Creating a carbon account for your business

The Australian red meat and livestock industry has set a target to be carbon neutral by 2030 (CN30).

This means in 10 years’ time, Australian beef, lamb and goat production will make no net release of greenhouse gas (GHG) emissions into the atmosphere – but how can producers make a start on working towards this target in their own businesses?

An important first step is to create a carbon account to determine what your net GHG emissions position is, so you can identify strategies to reduce these emissions and improve carbon storage on-farm.

MLA, Toowoomba and Surat Basin Enterprise Food Leaders Australia, and Integrity Ag & Environment Pty Ltd recently ran a carbon accounting workshop for producers to help them generate a carbon account for their own enterprise.

The workshop will be used to develop a carbon accounting training manual (due for release later this year), as well as case studies to help producers get on the front foot and maintain or improve their productivity while reducing emissions.

Here, MLA’s CN30 Manager Margaret Jewell and workshop presenter Steve Wiedemann of Integrity Ag & Environment answer three questions producers may have about carbon accounting.

What is carbon accounting?

Carbon accounting is the process producers can use to determine their annual net GHG emissions position.

There are two main elements of a carbon account:

Annual GHG emissions

These come from:

  • carbon dioxide from fossil fuels used for electricity, transport and inputs such as fertiliser and supplementary feed
  • nitrous oxide from fertiliser application and livestock manure
  • enteric methane produced when ruminants digest food.

Carbon stocks on-farm

These stocks are of carbon which has been removed from the atmosphere and stored in vegetation and soils.

Why is carbon accounting important?

Calculating baseline carbon emissions and stored carbon is an essential first step for producers who are considering opportunities arising from low or zero carbon red meat, such as carbon-neutral branded products.

A carbon account can be used in on-farm decision making and sets a benchmark to show progress over time.

Just as financial accounting aids financial decision making and reporting, carbon accounting aids decision making and reporting around how carbon is – or is not – used on-farm.

How can I create a carbon account?

The University of Melbourne has created a free spreadsheet for producers to enter their GHG emissions and calculate the emissions component of their carbon account.

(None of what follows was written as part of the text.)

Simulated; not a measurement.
{"formula": "Nd4PdO7", "space_group": "P-1", "property": "refractive index and optical absorption", "method": {"name": "r²SCAN by independent particles, moved to HSE06's gap, without excitons, local fields, phonons or spin–orbit coupling", "program": "our DFT code"}, "notes": ["The 4f electrons of Nd are held in the core, so every transition from or to them is missing, and the real crystal can absorb light below these onsets.", "If this gap lies between the filled and the empty d levels of Pd, excitations within that shell can absorb light far below it.", "The onsets share the error of HSE06's gap. We have no test on such crystals, and in our tests on nine compounds of Pd, Pt or Ir without moments, none an oxide, fluoride or chloride, HSE06 missed the measured gap by 0.3 eV on average, either way.", "Coordinates of k are in the reciprocal axes of the conventional cell.", "The remaining notes are on the crystal's structure and ground state.", "Nd is calculated as trivalent, with its 4f electrons held in the core, so their moment and levels are left out. Its PAW file is pslibrary's, regenerated with an added f projector that was set by agreement with VASP.", "In our tests on compounds of Rh, Ir, Pd, Pt or Au with oxygen or a halogen, the gap in r²SCAN was typically 30 to 50% narrower than HSE06's, which may itself be too wide."], "structure": {"cell": {"a": 6.978, "b": 7.308, "c": 7.952, "alpha": 69.51, "beta": 71.87, "gamma": 84.02}, "sites": [["Nd", "2i", 0.2098, 0.6052, 0.2688], ["Nd", "2i", 0.2073, 0.6284, 0.7853], ["Nd", "2i", 0.3323, 0.172, 0.6218], ["Nd", "2i", 0.3625, 0.142, 0.1447], ["Pd", "1a", 0, 0, 0], ["Pd", "1b", 0, 0, 0.5], ["O", "2i", 0.0499, 0.9355, 0.2576], ["O", "2i", 0.1529, 0.4163, 0.0958], ["O", "2i", 0.1553, 0.4599, 0.5998], ["O", "2i", 0.2603, 0.8603, 0.9187], ["O", "2i", 0.2925, 0.9268, 0.4925], ["O", "2i", 0.4392, 0.3399, 0.2982], ["O", "2i", 0.4917, 0.2111, 0.8241]], "relaxed_in": "r²SCAN", "starting_structure": "a calculated one from the Materials Project"}, "values": {"refractive_index_at_long_wavelengths": 2.14, "electronic_permittivity": 4.59, "refractive_index_at_589_nm": 2.23, "refractive_index_at_589_nm_by_polarisation": {"at 28° from b": 2.07, "at 26° from a": 2.22, "along c": 2.37}, "birefringence_at_long_wavelengths": 0.217, "birefringence_at_589_nm": 0.306, "abbe_number": 14, "onset_of_direct_absorption_at_1_per_μm_eV": 2.85, "onset_above_band_gap_eV": 0.18, "onset_of_direct_absorption_at_10_per_μm_eV": 4.2, "direct_absorption_at_589_nm_per_μm": 0, "efficiency_of_an_ideal_solar_cell_0.5_μm_thick_by_direct_absorption_percent": 6.1}, "ground_state": {"method": "r²SCAN", "program": "our DFT code", "energy_above_hull_meV_per_atom": 4, "magnetic_order_without_4f_moments": "none"}, "notes_on_the_results": {"notes": ["Every transition is moved up by 1.37 eV, which makes the least direct gap 2.77 eV, as in HSE06. The band gap in HSE06 is 2.67 eV, and without phonons nothing is absorbed between the two.", "The transition across r²SCAN's least direct gap, at the zone-boundary point k = (0, 0.5, 0), is forbidden or nearly so: its Kane energy 2|p|²/m is under 0.01 eV. No transition at that point up to 3.0 eV higher has a mean Kane energy of 1 eV.", "Some polarisation reaches 1 per μm at 2.80 eV, and at 3.74 eV all of them do, a spread of 0.94 eV. The first polarisation lies at 3° from c and the last at 34° from b, 85° apart.", "Sunlight (AM1.5G) offers 4.3 mA/cm² above the band gap of 2.67 eV, of which a film 500 nm thick on a mirror, with no reflection at its front, absorbs 2.8 by direct transitions. With only the radiative loss of a perfect absorber with that gap, a film's efficiency would be 6.1%."], "on_the_method": {"known_error": "We have no test with 4f electrons held in the core, and in our tests on 54 other crystals with direct gaps over 1.2 eV, it missed the refractive index measured below the gap by 3% on average."}}, "run_times": {"this_property": ["Our DFT code, HSE06 single point with band energies (24 atoms, 45 k-points, bands at 10 k-points): 7.7 min on 32 vCPUs (AMD EPYC).", "Our DFT code, r²SCAN single point with independent-particle optics, 2 runs (24 atoms, 48 k-points): 21 s (1 k-point for the optics, 82 empty bands) and 5.0 min (126 empty bands) on 16 vCPUs (AMD EPYC).", "Together these used 5.5 vCPU-hours."]}}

Download the carbon accounting calculator form:

The carbon storage component can be generated by measuring or modelling land using spatial data as well as data collected as part of any soil carbon methodologies.

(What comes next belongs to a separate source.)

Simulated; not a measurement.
{"formula": "BaTc2F11", "space_group": "I4/mcm", "property": "electric field gradients and quadrupole couplings", "method": {"name": "r²SCAN", "program": "dft", "known_error": "In our tests on 74 crystals, none a known magnet or with a U, 83 quadrupole couplings lay typically 10% from the measured ones, but small ones can be far off, and in four salts with nearly degenerate d orbitals Fe's Mössbauer splittings were mostly 1.6 to 3 times too large."}, "notes": ["The gradients are for atoms at rest. Vzz is the tensor's principal value of largest size. A coupling is the size of eQVzz/h, for the isotope's tabulated quadrupole moment Q (Stone, IAEA, INDC(NDS)-0833, 2021). A site's number counts its element's sites in the structure's order.", "The gradients are those of the magnetic state, whose order, uneven filling of the orbitals or slight distortion can give a site a gradient or an asymmetry that the structure's symmetry forbids. Where it makes a site's atoms differ, the largest is given. An NQR line leaves out the hyperfine field of that order, which would split it.", "The remaining notes are on the crystal's structure and ground state.", "r²SCAN can choose the wrong magnetic order, or give one to a crystal that really has none."], "caution": "The crystal's structure or ground state is in some doubt; see the notes after the results.", "structure": {"cell": {"a": 9.171, "c": 11.299}, "sites": [["Ba", "4a", 0, 0, 0.25], ["Tc", "8h", 0.1549, 0.6549, 0], ["F", "4d", 0, 0.5, 0], ["F", "8h", 0.2955, 0.7955, 0], ["F", "32m", 0.0523, 0.2402, 0.3802]], "relaxed_in": "r²SCAN", "starting_structure": "a calculated one from the Alexandria database"}, "values": {"sites": {"Ba": {"Vzz_1e21_V_per_m2": 3.87, "asymmetry": 0.06, "Vzz_axis": "along c", "isotope": "137Ba", "quadrupole_coupling_size_MHz": 22.1, "highest_NQR_line_MHz": 11.0}, "Tc": {"Vzz_1e21_V_per_m2": -12.2, "asymmetry": 0.76, "isotope": "99Tc", "quadrupole_coupling_size_MHz": 37.9, "highest_NQR_line_MHz": 6.01}, "F1": {"Vzz_1e21_V_per_m2": 13.7, "asymmetry": 0.59}, "F2": {"Vzz_1e21_V_per_m2": 12.5, "asymmetry": 0.43}, "F3": {"Vzz_1e21_V_per_m2": 11.2, "asymmetry": 0.23}}}, "ground_state": {"method": "r²SCAN", "program": "dft", "energy_above_hull_meV_per_atom": 17, "magnetic_order": "antiferromagnetic"}, "notes_on_the_results": {"notes": ["The remaining notes are on the crystal's structure and ground state.", "In its magnetic order, a distortion shifts atoms by up to 0.01 Å, which is averaged out in the structure that is given.", "Without a U, the gap in r²SCAN of a compound with moments on an open d shell can be several times too narrow."]}, "run_times": {"this_property": ["r²SCAN single point with electric field gradients (56 atoms, 48 k-points, spin-polarised): 2.5 min on 16 vCPUs (Intel Xeon)."]}}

Three tips for carbon accounting

  1. Accurate data collection is essential, so make sure you’re collecting the information required to create a carbon account such as:
  • different classes of livestock
  • weaning/turn-off rates
  • live weight gains
  • livestock numbers
  • inputs and outputs such as fuel, fertiliser and fodder.
  • Know the different land and vegetation types across your property so you can easily identify areas to build carbon stocks.
  • Identify information gaps early on so you can find the answers and build a strong foundation for your carbon neutral plan.